Concept of correctness and social acceptability:
A ‘Standard’ variety of a language is that which is generally used by educated speakers and for which reference works like dictionaries and grammars are available. It has to be noted that ‘standard’ variety refers to social acceptability and to the prestige accorded to a variety.(then R.P.English, now its US English).
AMERICAN ENGLISH
The English language was brought to America by colonists from England who settled along the Atlantic coast in the seventeenth century. The earliest people arrived in 1607 and it culminated in the exodus of the British Puritans called Pilgrim Fathers who fearing persecution, fled Britain and arrived in America in 1620. The colonial settlement of the thirteen colonies extended across New England, Middle Atlantic states and South Atlantic states.
Originally, it was the British language and literature of Shakespeare, Milton etc. that was imitated in America. So the early English language in America was imitative in nature. Gradually they developed a unique and distinct style of the English language, which was, in many ways divergent from British English.
Features of American English:
(i)                 There was uniformity of American English spoken across all the American states. The American English became a unifying factor and increased American pride and nationalism.
(ii)               The second quality often attributed to American English is archaism, the preservation of old features of the language which have gone out of use in the standard speech of England. It has qualities that were characteristic of English speech in the seventeenth and eighteenth centuries. In many ways, standard American English is reminiscent of an older period of the language.
-          Americans pronounce ‘either’ and ‘neither’ as in the archaic British pronunciation of        /          / and /           / whereas, the present day British diphthonize it as /         / and /       /.
-          Americans use ‘gotten’ as the past participle of ‘got’. Whereas present day Britishers use ‘got’.
-          Americans use the word ‘mad’ in the sense of ‘angry’ as Shakespeare and his contemporaries did. For the Britishers, the word is used in the sense of insane.
-          Americans still speak of ‘rare’ meat, whereas the English now say ‘underdone’.
-          Americans use ‘fall’ as the natural word for the season, English use the term ‘autumn’
-          ‘wilt’ – Americans use this word so naturally for drooping flowers and also use it figuratively as in the sentence : “A person wilts under a cross-examination”. This word has gone out of use in Standard English of the mother country.
-          The American “I guess”, so often ridiculed in English is as old as Chaucer and was popular till the seventeenth century.

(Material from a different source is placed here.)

parabolas cross 0.56 eV up, which is the classical barrier to capture without light. Any error in HSE06's gap passes into these energies.", "The charge 0 is stable by only 0.10 eV, which is within this method's error, so it may not be stable at all."], "on DD-RSH-CAM": ["Our DFT code then relaxed the perfect cell and three of the defect's structures in DD-RSH-CAM, on the same lattice but without dispersion forces. The perfect cell's atoms moved by up to 0.01 Å, which gained 0.00 eV, and the defect's structures were given the same moves beforehand. The valence-band top is the perfect cell's highest level, moved by DD-RSH-CAM's step from its k-point to the true top. The gap of 1.30 eV is DD-RSH-CAM's by our DFT code on r²SCAN's structure, less the 0.01 eV by which relaxing narrowed it at the cell's k-point. DD-RSH-CAM's share of exact exchange falls from 100% at short range to 8% at long range, which is the inverse of the crystal's electronic permittivity, and is half way between at 0.4 Å.", "A carrier that is widely spread in r²SCAN isn't shown to be localised in the hybrid. In so small a cell such a hole's exchange with itself and the size correction tend to make its level too deep, and it may really be shallow.", "The study in r²SCAN doesn't give +1 as a stable charge. In the hybrid, our test of the orbitals doesn't show the last carriers there to be the band's own. They may still lie largely on the host's atoms, so that charge is less sure.", "At each structure's end our DFT code searched for a lower electronic state, with the net spin free. The atoms were held in that search, so it can miss a state that is lower only once they have moved. For the states that count it found none more than 0.03 eV lower.", "With r²SCAN+rVV10, VASP also relaxed the states that are stable or nearly so in a larger supercell, of 96 atoms whose images lie 14.2 Å apart, and corrected them likewise. That changed their energies by +0.13 eV at +1, +0.05 eV at 0 and −0.02 eV at −1. In that cell they and the perfect crystal were last relaxed with four k-points in place of one, which by itself changed their energies by up to 0.01 eV, except that a state with a trapped or a widely spread carrier kept one, and takes that change from a state without it. DD-RSH-CAM wasn't run in that cell, and its energies at those charges are given the same changes. Any other charge takes the change of the nearest one that was repeated.", "As the Fermi level rises through the gap, the defect's charge goes from +1 to 0, then −1. (+1/0) lies 0.30 eV above the valence-band top and 1.00 eV below the conduction-band bottom. (0/−1) lies 0.47 eV above the valence-band top and 0.82 eV below the conduction-band bottom.", "Counting from the valence-band top, the study from r²SCAN+rVV10's energies, in HSE06's gap of 1.4 eV, has (0/−1) at 0.33 eV. That puts (0/−1)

In general, we can say that American English has preserved certain older features of the language which have disappeared from Standard English in England. But it has also introduced innovations in the English language.

Vocabulary:
When colonists settle in a new country, they find the resources in their language inadequate, because of the constant succession of new experiences which they undergo. Accordingly, in a colonial language, changes of vocabulary take place almost from the moment the first settlers arrive.
-          New words connected with the American environment and geography : Foothill, notch, gap, divide, watershed
-          Flora and Fauna: tree names such as hickory, live oak, huckleberry, moose, raccoon, skunk, opossum, chipmunk, porgy, terrapin, mud hen, garter snake, bullfrog, potato bug, ground hog, reed bird-----vegetables and nuts like sweet potato, egg plant, squash, persimmon, pecan, tapioca, pone.
-          Words from the Red Indian way of life: wigwam, tomahawk, canoe, toboggan, mackinaw, moccasin, wampum, squaw, papoose
-          Words connected with politics and administration: congress, presidential, congressman, caucus, mass meeting, selectman, statehouse, land office
-          Things associated with the new mode of life: back country, squatter, prairie, log cabin, clapboard, popcorn, hoe cake, cold snap, snow plow, sleigh
-          Introduction of French words from the French colonists: caribou, bureau, cache
-          From Dutch words like cookie, stoop, boss
-          From German : noodle
-          Separate coinages for American and British things: (a) The English ‘robin’ was given to American red-breasted thrush, (b)  The word ‘turkey’ used for a distinctive American bird, (c) English ‘petrol’ becomes American ‘gasoline’, (d) English ‘toilet’ becomes American ‘restroom’, (e) English ‘lift’ becomes American ‘elevator’.
We find the colonists shifting and adapting the British English to the new conditions. It is in this way that America began her contributions to the English language and also the differentiation between American English and British English arose.
The Americans are adept at inventing simple homely words like apple butter, side walk, lightning rod, spelling bee, bow down, know nothing, to fly off the handle, go on the war patch, saw wood, etc.
Spelling:
It is a matter of common observation that American spelling often differs in small ways from the British.
-          Absence of ‘u’ in words like honor, color
-          Employs only one consonant where the English write two : traveler for traveler and wagon for wagon
-          Use ‘er’ instead of ‘re’ : fiber , center, theater
-          Use ‘s’ instead of ‘c’ – defense, offense
-          Simplification method – ax, plow, program, tire story, jail for the British axe, plough, programme, tyre, storey, gaol

Pronunciation:
-          Instead of / / they use / æ / as in the words like fast, path, grass, dance, can’t, half
-          Another noticeable difference between British and American pronunciation is in the treatment of the ‘r’. In the Received Pronunciation of England, this sound has disappeared except before vowels. It is not heard when it occurs before another consonant or at the end of a word unless the next word begins with a vowel. But in American English, most often they do not pronounce the ‘r’
-          In British English ‘been’ has the same sound as in ‘bean’, but in America it is like ‘bin’
-          Leisure in American English is pronounced as /li: ʒ ə / but in British English it rhymes with ‘pleasure’.
-          Pronunciation of ‘either’ and ‘neither’
-          A more important difference is the greater clearness with which we pronounce unaccented syllables. The Britishers speak more slowly and with less variety of tone and is not nasalized.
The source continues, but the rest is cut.